● **BRIEF A**
Using the web scraper text, explain in one or two sentences why Apify SDK can cope with possible crawler failures and resumes.
● **BRIEF B**
List the four characteristics of Apify SDK that the web scraper text highlights.

● **TEXT PASSAGE**

————————

We recently composed a scraper that works to extract data of a static site. By a static site, we mean such a site that does not utilize JS scripting that loads or transforms on-site data.
Technologies stack
- Node.js, the server-side JS environment. The main characteristic of Node.js is the code asynchronous execution.
- Apify SDK, the scalable web scraping and crawling library for JavaScript/Node.js. Let’s highlight its excellent characteristics:
- automatically scales a pool of headless Chrome/Puppeteer instances
- maintains queues of URLs to crawl (handled, pending) – this makes it possible to accommodate crawler possible failures and resumes.
- saves crawl results to a convenient [json] dataset (local or in the cloud)
- allows proxies rotation
We’ll use a Cheerio crawler of Apify to crawl and extract data off the target site. The target is https://www.ebinger-gmbh.com/.

————————

● **INFORMATION PROVIDED**
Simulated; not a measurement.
{"formula": "Sc4Ti3O12", "space_group": "P1", "property": "second-order optical susceptibility", "method": {"name": "r²SCAN perturbation theory to third order, for the electrons at low frequency with the ions held", "program": "The DFT code, with our own scripts for the figures over directions", "known_error": "In our tests on 17 crystals with gaps over 1.5 eV in r²SCAN, a main entry was typically 15% from the one measured with infrared light and at worst 3 times it, in NaNO₂, and small entries were far rougher."}, "notes": ["The response has local fields but no excitons, and keeps r²SCAN's own gap, which is about 3.3 eV on its k-mesh, though a mesh can miss the band edges.", "d is half of χ⁽²⁾, in Voigt's notation with x along a and y in the plane of a and b. Symmetry, and Kleinman's at low frequency, gives the entries that aren't listed, and all change sign in the inverted crystal.", "A powder's d is Kurtz and Perry's root mean square over orientations, which ignores phase matching. The largest d is a size, without its sign.", "The remaining notes are on the crystal's structure and ground state.", "In a wide-gap oxide of Ti, V, Nb, Ta, Mo or W, the gap in r²SCAN is typically 0 to 15% below the measured edge of absorption, by our tests."], "structure": {"cell": {"a": 5.9, "b": 5.964, "c": 6.047, "alpha": 99.46, "beta": 99.46, "gamma": 99.23}, "sites": [["Sc", "1a", 0, 0, 0], ["Sc", "1a", 0.0885, 0.5581, 0.2518], ["Sc", "1a", 0.5379, 0.2988, 0.193], ["Sc", "1a", 0.6964, 0.826, 0.4801], ["Ti", "1a", 0.237, 0.0824, 0.5354], ["Ti", "1a", 0.3799, 0.6953, 0.8724], ["Ti", "1a", 0.7577, 0.3969, 0.7302], ["O", "1a", 0.0671, 0.5955, 0.8984], ["O", "1a", 0.2057, 0.261, 0.2992], ["O", "1a", 0.3012, 0.7737, 0.5581], ["O", "1a", 0.3524, 0.9964, 0.9846], ["O", "1a", 0.4299, 0.3697, 0.7609], ["O", "1a", 0.4641, 0.6295, 0.1807], ["O", "1a", 0.5731, 0.126, 0.4758], ["O", "1a", 0.7016, 0.7491, 0.8108], ["O", "1a", 0.8083, 0.2817, 0.022], ["O", "1a", 0.8169, 0.5037, 0.4577], ["O", "1a", 0.9669, 0.8691, 0.286], ["O", "1a", 0.987, 0.1101, 0.6848]], "relaxed_in": "r²SCAN", "starting_structure": "a calculated one from the Alexandria database"}, "values": {"powder_d_pm_per_V": 4.25, "largest_d_with_pump_and_harmonic_polarised_alike_pm_per_V": 8.1, "light_polarised_for_that_d": "at θ = 80° from z and φ = −23° from x", "d_pm_per_V": {"d11": 6.61, "d12": 2.5, "d13": 1.99, "d16": -1.68, "d31": 0.97, "d33": -0.5, "d22": 0.16, "d23": -0.13, "d32": -0.09, "d14": -0.03}, "refractive_indices_for_light_polarised": {"at θ = 27° from z and φ = 73° from x": 2.276, "at θ = 79° from z and φ = −39° from x": 2.31, "at θ = 65° from z and φ = −134° from x": 2.357}, "miller_ratio_pm_per_V": 0.051}, "ground_state": {"method": "r²SCAN", "program": "dft", "energy_above_hull_meV_per_atom": 16, "magnetic_order": "none"}, "notes_on_the_results": {"notes": ["Miller's ratio is the powder's d over the cube of the mean linear susceptibility. The run bounds its own numerical error at 0.01 pm/V in an entry of d."]}, "run_times": {"this_property": ["r²SCAN DFPT Raman tensors and χ⁽²⁾ with their ground state (19 atoms, 3×3×3 k-mesh, further k-points of its own for the field's response): 92 s on 16 vCPUs (AMD EPYC)."]}}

————————

● **TASK ANSWER A**
Apify SDK maintains queues of URLs to crawl, both handled and pending. This makes it possible to accommodate possible crawler failures and resumes.

● **TASK ANSWER B**
- Automatically scales a pool of headless Chrome/Puppeteer instances
- Maintains queues of URLs to crawl (handled, pending), which makes it possible to accommodate possible crawler failures and resumes
- Saves crawl results to a convenient [json] dataset (local or in the cloud)
- Allows proxies rotation